Questions to answer
1. Using the article on the Reox and Beamish & Crawford takeovers, give short answers to these:
(a) What kind of firm made the initial approach that came before Henchy's decision to sell out?
(b) How many of the 17 takeover proposals it has reviewed has the Authority cleared?
(c) Which group is Guinness now part of?
2. In one to three sentences, explain why the article on the Reox and Beamish & Crawford takeovers considers Kerry better placed than Reox to promote the Breeo range in Britain.

On the other hand this was not a hostile bid and we have to live in the real world.

Reox boss Jerry Henchy decided to sell the business for strategic reasons, having realised that his ambition to create an international consumer group serving both Britain and Ireland was not on for a small player in markets dominated by big multiples where margins are getting increasingly tight.

Henchy decided to sell out following an initial approach from a private equity house.

Rumour had it Henchy was initially looking for €200m for the business, but the €165m relative to the size of the operation and the competitive nature of the markets, suggests Reox did well to get the price it did.

A decision on the takeover is due by the end of the month.

The Authority has cleared 15 of the 17 takeover proposals it has reviewed, so precedent suggests the deal will go through.

Consolidation is part of the modern commercial world, and Kerry is better placed to promote the Breeo range in Britain than Reox, due to its well-established distribution network. It also should help secure the future of the brands and protect jobs. Those considerations cannot be ignored in today’s tough trading environment.

The second review announced recently was into Heineken’s proposed takeover of Beamish & Crawford (B&C) following the buyout of Scottish & Newcastle.

Here the authority faces a much tougher decision.

If it clears the Cork brewer sale then the country is looking at a beer industry duopoly in this market.

When Heineken took over the other Cork brewery, Murphy’s, it took on the might of Guinness, — mainly with its lager — and ended the dominance of the group in Ireland.

It made little impact on the stout situation, which is still dominated by Guinness, although B&C has made some effort to take the fight to Guinness, with some success in recent years.

Heineken has presumably argued that two strong players will keep manners on each other with benefits for the consumer. But it cannot get away from the fact that if it is cleared to take over the B&C business that we are left with a near duopoly in terms of the beer market.

Against that over the past decade or more Beamish is the one player in this market that has been competitive on price whereas Heineken and Guinness, now part of Diageo, have been happy to pass on higher prices.

That point was well made in the analysis of the proposed deal made by the EU Commission.

However, if the odds historically favour Heineken, the markers laid down by the commission in their report suggest this is far from a done deal.

The report made clear that B&C was the one player trying to give the consumer a better deal.

Heineken will find it hard to argue that taking a third player out of this market will be good for competition and the consumer.

What ever happened to the idea of “vigorous competition?”

Given material
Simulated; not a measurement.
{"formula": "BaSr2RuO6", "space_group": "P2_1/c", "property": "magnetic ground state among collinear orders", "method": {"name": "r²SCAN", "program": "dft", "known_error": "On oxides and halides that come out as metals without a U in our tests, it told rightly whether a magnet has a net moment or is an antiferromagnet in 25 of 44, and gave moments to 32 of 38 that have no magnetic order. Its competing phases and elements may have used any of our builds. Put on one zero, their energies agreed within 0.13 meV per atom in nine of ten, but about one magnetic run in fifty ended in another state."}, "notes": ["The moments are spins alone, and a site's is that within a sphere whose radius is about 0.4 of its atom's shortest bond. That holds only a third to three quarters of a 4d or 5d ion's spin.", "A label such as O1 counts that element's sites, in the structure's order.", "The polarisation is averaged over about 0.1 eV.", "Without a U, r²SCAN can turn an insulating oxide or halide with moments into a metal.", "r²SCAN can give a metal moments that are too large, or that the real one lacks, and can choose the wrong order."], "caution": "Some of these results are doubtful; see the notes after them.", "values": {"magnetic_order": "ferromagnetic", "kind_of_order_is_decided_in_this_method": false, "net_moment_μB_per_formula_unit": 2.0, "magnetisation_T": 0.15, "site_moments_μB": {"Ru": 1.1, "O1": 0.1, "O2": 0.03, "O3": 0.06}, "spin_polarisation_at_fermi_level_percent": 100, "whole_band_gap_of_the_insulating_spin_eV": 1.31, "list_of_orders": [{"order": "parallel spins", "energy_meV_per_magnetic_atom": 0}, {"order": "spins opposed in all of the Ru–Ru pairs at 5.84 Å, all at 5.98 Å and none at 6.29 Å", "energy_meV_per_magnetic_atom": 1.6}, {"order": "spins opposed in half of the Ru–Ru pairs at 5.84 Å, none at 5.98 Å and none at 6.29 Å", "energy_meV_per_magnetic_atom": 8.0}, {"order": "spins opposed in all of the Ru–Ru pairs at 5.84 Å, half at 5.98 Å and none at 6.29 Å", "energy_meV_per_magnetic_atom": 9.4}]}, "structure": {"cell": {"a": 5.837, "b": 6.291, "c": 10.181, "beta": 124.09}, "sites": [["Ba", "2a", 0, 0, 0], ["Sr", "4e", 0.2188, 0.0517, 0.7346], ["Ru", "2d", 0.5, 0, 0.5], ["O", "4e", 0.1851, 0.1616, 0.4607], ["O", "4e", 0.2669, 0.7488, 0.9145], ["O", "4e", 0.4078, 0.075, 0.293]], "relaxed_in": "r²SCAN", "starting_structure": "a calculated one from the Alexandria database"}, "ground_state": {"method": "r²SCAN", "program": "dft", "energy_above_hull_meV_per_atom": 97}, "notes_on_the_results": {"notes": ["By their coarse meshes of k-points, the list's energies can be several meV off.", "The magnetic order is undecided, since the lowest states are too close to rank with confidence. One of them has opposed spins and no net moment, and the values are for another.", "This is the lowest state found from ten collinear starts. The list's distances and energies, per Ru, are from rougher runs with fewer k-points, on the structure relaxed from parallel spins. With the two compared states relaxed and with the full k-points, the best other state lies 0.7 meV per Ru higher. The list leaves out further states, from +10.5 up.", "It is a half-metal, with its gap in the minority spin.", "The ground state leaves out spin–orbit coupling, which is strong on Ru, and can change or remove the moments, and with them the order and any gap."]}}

Expected results
1.
(a) A private equity house.
(b) 15.
(c) Diageo.

2. Kerry is better placed because it has a well-established distribution network.